The records follow. Retype them without a single change.

(Records contained in a dataset)
=== Section Start ===

Relaxed structures: MnFeCoPd

Films of MnFeCoPd with (110) faces were cut to different thicknesses. Each has the bulk's composition, and bare surfaces. The in-plane lattice was held at the bulk's, and all atoms relaxed.

MnFeCoPd (P4mm), spin-polarized, relaxed in PBEsol:
{"group": "P4mm", "cell": {"a": 2.723, "c": 6.505}, "sites": [["Co", "1b", 0.5, 0.5, 0.0307], ["Fe", "1a", 0, 0, 0.2384], ["Mn", "1b", 0.5, 0.5, 0.4777], ["Pd", "1a", 0, 0, 0.7533]]}

MnFeCoPd (P4mm), spin-polarized, relaxed in r2SCAN (doubtful):
{"group": "P4mm", "cell": {"a": 2.903, "c": 6.25}, "sites": [["Co", "1b", 0.5, 0.5, 0.0255], ["Fe", "1a", 0, 0, 0.2268], ["Mn", "1b", 0.5, 0.5, 0.4893], ["Pd", "1a", 0, 0, 0.7584]]}

The (110) surface of MnFeCoPd (P4mm), 3.8 Å film, spin-polarized, relaxed in PBEsol:
8
Lattice="6.5057 0 0 0 3.8509 0 0 0 14.922" pbc="T T F"
Mn 3.333 0 6.464
Pd 1.607 1.925 6.458
Fe 5.003 1.925 6.486
Co 6.322 0 6.63
Co 6.322 1.925 8.292
Fe 5.003 0 8.436
Pd 1.607 0 8.464
Mn 3.333 1.925 8.458

The (110) surface of MnFeCoPd (P4mm), 3.8 Å film, spin-polarized, relaxed in r2SCAN:
8
Lattice="6.2496 0 0 0 4.1057 0 0 0 14.922" pbc="T T F"
Mn 3.14 0 6.339
Co 6.115 0 6.476
Pd 1.531 2.053 6.475
Fe 4.838 2.053 6.579
Fe 4.838 0 8.343
Pd 1.531 0 8.447
Co 6.115 2.053 8.446
Mn 3.14 2.053 8.583

The (110) surface of MnFeCoPd (P4mm), 5.8 Å film, spin-polarized, relaxed in PBEsol:
12
Lattice="6.5057 0 0 0 3.8509 0 0 0 16.8441" pbc="T T F"
Mn 3.337 0 6.337
Pd 1.551 1.925 6.46
Fe 5.055 1.925 6.484
Co 6.324 0 6.692
Pd 1.73 0 8.422
Fe 4.839 0 8.422
Mn 3.387 1.925 8.422
Co 6.303 1.925 8.422
Co 6.324 0 10.152
Pd 1.551 1.925 10.384
Fe 5.055 1.925 10.36
Mn 3.337 0 10.507

The (110) surface of MnFeCoPd (P4mm), 5.8 Å film, spin-polarized, relaxed in r2SCAN:
12
Lattice="6.2496 0 0 0 4.1057 0 0 0 16.8441" pbc="T T F"
Mn 3.155 0 6.259
Pd 1.491 2.053 6.392
Co 6.097 0 6.479
Fe 4.863 2.053 6.481
Pd 1.595 0 8.422
Fe 4.778 0 8.422
Mn 3.178 2.053 8.422
Co 6.109 2.053 8.422
Co 6.097 0 10.365
Fe 4.863 2.053 10.363
Pd 1.491 2.053 10.452
Mn 3.155 0 10.585

The (110) surface of MnFeCoPd (P4mm), 7.7 Å film, spin-polarized, relaxed in PBEsol:
16
Lattice="6.5057 0 0 0 3.8509 0 0 0 18.7661" pbc="T T F"
Mn 3.348 0 6.321
Pd 1.534 1.925 6.439
Fe 5.078 1.925 6.485
Co 6.324 0 6.683
Mn 3.374 1.925 8.321
Pd 1.692 0 8.403
Fe 4.866 0 8.418
Co 6.31 1.925 8.464
Co 6.31 0 10.302
Fe 4.866 1.925 10.348
Mn 3.374 0 10.445
Pd 1.692 1.925 10.363
Co 6.324 1.925 12.083
Pd 1.534 0 12.327
Fe 5.078 0 12.281
Mn 3.348 1.925 12.445

The (110) surface of MnFeCoPd (P4mm), 7.7 Å film, spin-polarized, relaxed in r2SCAN:
16
Lattice="6.2496 0 0 0 4.1057 0 0 0 18.7661" pbc="T T F"
Mn 3.173 0 6.191
Pd 1.497 2.053 6.325
Co 6.085 0 6.434
Fe 4.877 2.053 6.399
Pd 1.552 0 8.339
Mn 3.18 2.053 8.323
Co 6.098 2.053 8.341
Fe 4.787 0 8.369
Mn 3.18 0 10.443
Co 6.098 0 10.425
Pd 1.552 2.053 10.427
Fe 4.787 2.053 10.397
Co 6.085 2.053 12.332
Pd 1.497 0 12.441
Fe 4.877 0 12.367
Mn 3.173 2.053 12.575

=== Section End ===

• Task answer
Relaxed structures: MnFeCoPd

Films of MnFeCoPd with (110) faces were cut to different thicknesses. Each has the bulk's composition, and bare surfaces. The in-plane lattice was held at the bulk's, and all atoms relaxed.

MnFeCoPd (P4mm), spin-polarized, relaxed in PBEsol:
{"group": "P4mm", "cell": {"a": 2.723, "c": 6.505}, "sites": [["Co", "1b", 0.5, 0.5, 0.0307], ["Fe", "1a", 0, 0, 0.2384], ["Mn", "1b", 0.5, 0.5, 0.4777], ["Pd", "1a", 0, 0, 0.7533]]}

MnFeCoPd (P4mm), spin-polarized, relaxed in r2SCAN (doubtful):
{"group": "P4mm", "cell": {"a": 2.903, "c": 6.25}, "sites": [["Co", "1b", 0.5, 0.5, 0.0255], ["Fe", "1a", 0, 0, 0.2268], ["Mn", "1b", 0.5, 0.5, 0.4893], ["Pd", "1a", 0, 0, 0.7584]]}

The (110) surface of MnFeCoPd (P4mm), 3.8 Å film, spin-polarized, relaxed in PBEsol:
8
Lattice="6.5057 0 0 0 3.8509 0 0 0 14.922" pbc="T T F"
Mn 3.333 0 6.464
Pd 1.607 1.925 6.458
Fe 5.003 1.925 6.486
Co 6.322 0 6.63
Co 6.322 1.925 8.292
Fe 5.003 0 8.436
Pd 1.607 0 8.464
Mn 3.333 1.925 8.458

The (110) surface of MnFeCoPd (P4mm), 3.8 Å film, spin-polarized, relaxed in r2SCAN:
8
Lattice="6.2496 0 0 0 4.1057 0 0 0 14.922" pbc="T T F"
Mn 3.14 0 6.339
Co 6.115 0 6.476
Pd 1.531 2.053 6.475
Fe 4.838 2.053 6.579
Fe 4.838 0 8.343
Pd 1.531 0 8.447
Co 6.115 2.053 8.446
Mn 3.14 2.053 8.583

The (110) surface of MnFeCoPd (P4mm), 5.8 Å film, spin-polarized, relaxed in PBEsol:
12
Lattice="6.5057 0 0 0 3.8509 0 0 0 16.8441" pbc="T T F"
Mn 3.337 0 6.337
Pd 1.551 1.925 6.46
Fe 5.055 1.925 6.484
Co 6.324 0 6.692
Pd 1.73 0 8.422
Fe 4.839 0 8.422
Mn 3.387 1.925 8.422
Co 6.303 1.925 8.422
Co 6.324 0 10.152
Pd 1.551 1.925 10.384
Fe 5.055 1.925 10.36
Mn 3.337 0 10.507

The (110) surface of MnFeCoPd (P4mm), 5.8 Å film, spin-polarized, relaxed in r2SCAN:
12
Lattice="6.2496 0 0 0 4.1057 0 0 0 16.8441" pbc="T T F"
Mn 3.155 0 6.259
Pd 1.491 2.053 6.392
Co 6.097 0 6.479
Fe 4.863 2.053 6.481
Pd 1.595 0 8.422
Fe 4.778 0 8.422
Mn 3.178 2.053 8.422
Co 6.109 2.053 8.422
Co 6.097 0 10.365
Fe 4.863 2.053 10.363
Pd 1.491 2.053 10.452
Mn 3.155 0 10.585

The (110) surface of MnFeCoPd (P4mm), 7.7 Å film, spin-polarized, relaxed in PBEsol:
16
Lattice="6.5057 0 0 0 3.8509 0 0 0 18.7661" pbc="T T F"
Mn 3.348 0 6.321
Pd 1.534 1.925 6.439
Fe 5.078 1.925 6.485
Co 6.324 0 6.683
Mn 3.374 1.925 8.321
Pd 1.692 0 8.403
Fe 4.866 0 8.418
Co 6.31 1.925 8.464
Co 6.31 0 10.302
Fe 4.866 1.925 10.348
Mn 3.374 0 10.445
Pd 1.692 1.925 10.363
Co 6.324 1.925 12.083
Pd 1.534 0 12.327
Fe 5.078 0 12.281
Mn 3.348 1.925 12.445

The (110) surface of MnFeCoPd (P4mm), 7.7 Å film, spin-polarized, relaxed in r2SCAN:
16
Lattice="6.2496 0 0 0 4.1057 0 0 0 18.7661" pbc="T T F"
Mn 3.173 0 6.191
Pd 1.497 2.053 6.325
Co 6.085 0 6.434
Fe 4.877 2.053 6.399
Pd 1.552 0 8.339
Mn 3.18 2.053 8.323
Co 6.098 2.053 8.341
Fe 4.787 0 8.369
Mn 3.18 0 10.443
Co 6.098 0 10.425
Pd 1.552 2.053 10.427
Fe 4.787 2.053 10.397
Co 6.085 2.053 12.332
Pd 1.497 0 12.441
Fe 4.877 0 12.367
Mn 3.173 2.053 12.575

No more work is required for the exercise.